Risks for the Energy Sector
The electricity situation is more dangerous than the telecommunications situation. In telecommunications, the market could eventually bypass the gatekeeper. Creating a competing fiber optic last-mile network is expensive but possible, and it happened. However, no one is going to build a competing 400kV transmission network through Karoo. Independent energy producers who do not have access to the grid have no workaround; they simply do not connect, and their projects remain in the queue. It is this limitation that hinders investment in renewable energy, which South Africa urgently needs, and therefore the competitive electricity market is the real target of the reform program.
Mavuso's argument is structural, not personal: an entity that is simultaneously a generator and a gatekeeper to the network relied upon by other generators has a conflict of interest embedded in its very structure. No board charter, however well drafted, will solve this problem.

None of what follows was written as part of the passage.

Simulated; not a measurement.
{"property": "adsorption energy beyond DFT", "adsorbate": "NH3", "adsorbate_name": "ammonia", "adsorbate_formula": "H3N", "surface": "bare NiSi(010), in the setting Pnma, whose b is the shortest axis", "series": ["Adsorption of the hydrides of C, N, O and F on bare NiSi(010), in the setting Pnma, whose b is the shortest axis, changing the element", "Adsorption of the hydrides of group 15 on bare NiSi(010), in the setting Pnma, whose b is the shortest axis, changing the element", "Adsorption of ammonia and the methylamines on bare NiSi(010), in the setting Pnma, whose b is the shortest axis, changing the number of methyl groups", "Adsorption of ammonia and the primary amines, RNH2, on bare NiSi(010), in the setting Pnma, whose b is the shortest axis, changing the group R", "Adsorption of NHx on bare NiSi(010), in the setting Pnma, whose b is the shortest axis, changing the number of H", "Adsorption of NH3 on bare silicides and aluminides, changing the compound"], "definition": "The energy of the slab with one adsorbate, less those of the relaxed clean slab and the free adsorbate, so that a negative one means binding. It has no zero-point, thermal or spin–orbit term.", "slab": "The slab was cut from the bulk crystal, with 5 atomic layers. The lowest 2 are held at the bulk's places. Its cell has 40 Ni and 40 Si, and one adsorbate on one side, which is 0.89 per nm².", "structures": "A value beyond DFT is from single points on r²SCAN+rVV10's lattice and structures, and not at its own minimum. The structure with the adsorbate is the lowest found in which it stays whole, from poses that learned potentials proposed. Its N is bonded to 1 Si of the surface.", "methods": {"RPA": "Exact exchange and the RPA's correlation on PBEsol's orbitals, with PAW, cutoffs of 570 eV for the orbitals and 200 eV for the response, and the DFT code's own corrections for that cutoff and for the mesh. It takes the whole slab, without spin, in a cell 22 Å high, with a shifted 2×2 mesh, and the free adsorbate in a box. The slab has Fermi–Dirac smearing of 0.1 eV.", "the functionals": "Plane-wave PAW DFT, with a dipole correction and Gaussian smearing of 0.2 eV, extrapolated to none. r²SCAN+rVV10 relaxed the slabs at a cutoff of 570 eV with a shifted 2×2 mesh, and their energies are single points with a shifted 3×3 mesh. rev-vdW-DF2, vdW-DF2 and RPBE each relaxed the lowest structure and its references again, with no search of its own (so a looser form may be lower in it) and with the slab scaled to its own lattice, at 510 eV (570 for vdW-DF2). The free adsorbate is in a box, at Γ with 0.01 eV of smearing. The DFT code's cutoffs are the middle of a smooth edge, and its single points have its search for lower electronic states. The slab's runs have no spin."}, "known_errors": {"beyond DFT": "This sort of face and adsorbate is unchecked against measurements. In tests of convergence alone, a finer mesh or a higher response cutoff moved the RPA by 0.01 eV (1%) on average.", "the functionals": "This sort of face wasn't checked against measurements. On others r²SCAN+rVV10 mostly bound small adsorbates too strongly, with mean errors of 23% for atoms, radicals and CO on bare metals, 31% for other molecules there and 41% on bare conducting compounds. Against the RPA on its own structures, on Cu, Ru, Mo and TiN, r²SCAN+rVV10 bound molecules more strongly by 0.42 eV on average (44%, in 38 cases), and atoms and radicals by 0.45 eV (12%, in 17). rev-vdW-DF2 did so by 21% and 13%. In 70 random cases, two searches that were at least as thorough as this one differed by over 0.05 eV in five (by up to 1.2 eV, or about 50%), and in a sixth only one of them found a minimum with the molecule whole. So a lower structure is missed in a few per cent or more. In 25 cases, 1.3 to 2 times the area moved the energy by 0.02 eV on average (1%), and 0.19 at most. On ten metallic faces two more held layers moved CO's and O's energies by 0.06 eV on average (2%), and by 0.13 at most."}, "notes": ["This five-layer slab takes a (1×2) distortion of up to 0.5 Å, which is calculated and not a measured one, and an adsorbate can change it.", "The clean face also has a rearranged form, which lies about 0.1 eV below its first one in r²SCAN+rVV10, in a slab of 80 atoms. The energies here count from a higher, metastable form."], "adsorption_energy_eV": {"RPA": -1.1, "r²SCAN+rVV10": -1.31, "rev-vdW-DF2": -1.13, "vdW-DF2": -0.74, "RPBE": -0.7}, "agreement": "All the methods agree on the sign.", "structure": {"about": "In Å, from the slab's nearest atom, with z along the outward normal.", "cell_ang": [[10.179, 0.0, 0.0], [0.0, 11.095, 0.0], [0.0, 0.0, 24.0]], "adsorbate": ["N 0.41 -0.75 1.75", "H 0.01 -1.69 1.83", "H 0.05 -0.16 2.49", "H 1.42 -0.84 1.86"], "nearest_atoms_of_the_slab": ["Si 0.00 0.00 0.00", "Si 2.58 -2.72 0.03", "Ni 0.86 -4.12 -0.03", "Si -2.52 -2.68 0.08", "Ni 0.97 -1.66 -1.44", "Ni -1.70 1.45 -0.05", "Ni 0.89 2.19 -0.13", "Ni 3.41 1.43 -0.02", "Si 1.91 0.55 -1.43", "Ni -1.57 -1.05 -1.35", "Si -0.66 -3.27 -1.45", "Ni 3.52 -1.06 -1.39"]}, "run_times": ["the RPA on PBEsol's orbitals, in the DFT code, 2 runs (80 to 84 atoms): 186 to 190 s each on one H200.", "the RPA on PBEsol's orbitals, for the free adsorbate, in the DFT code (4 atoms): 13 s on one H100."]}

Governance and Legislative Issues
To be fair to Nyati, his concerns are not frivolous. He asked in his post on X: 'These are the same bodies insisting on corporate governance and board independence. So what is the role of the SOE board? What exactly do they believe?' This is a valid observation, and his insistence that Eskom must develop renewable energy or face disappearance demonstrates a chairman who understands that the utility cannot survive without change.
The warning from Eskom CEO Dan Marokane that immediate legal separation could trigger cross-default conditions in credit agreements also deserves serious attention, even if, as Mavuso notes, bondholders worldwide have experienced similar restructurings before.
However, these are issues of consistency, and consistency issues have solutions. They are not arguments against separation, and—crucially—the decision has already been made.
Requirements Are Legally Binding
President Cyril Ramaphosa publicly rejected the plan to maintain family control in February, stating that an independent transmission system operator 'will own and control the transmission assets and will be responsible for operating the electricity market.'
Business asserts that this requirement is now enshrined in law, in Section 34A of the Electricity Regulation Amendment Act. And the financial logic here is undeniable: an operator that owns nothing has no balance sheet, and without a balance sheet, it cannot attract the 440 billion rand needed to build more than 14,000 kilometers of new lines over the next decade.
The lesson Telkom teaches is not that separation happens easily. It is that delaying this process is the most expensive option for the country and, ultimately, for the company itself. Telkom fought for separation for ten years, watching the value of its protected network erode, and then accepted the separation as part of its own restructuring plan.
The Eskom board of directors must stop reviewing settled policy and start discussing the terms of transfer that protect creditors, employees, and the network itself. That is its current governance duty. Because if two decades of telecommunications history taught South Africa anything, it is that one cannot be both the network and the gatekeeper simultaneously.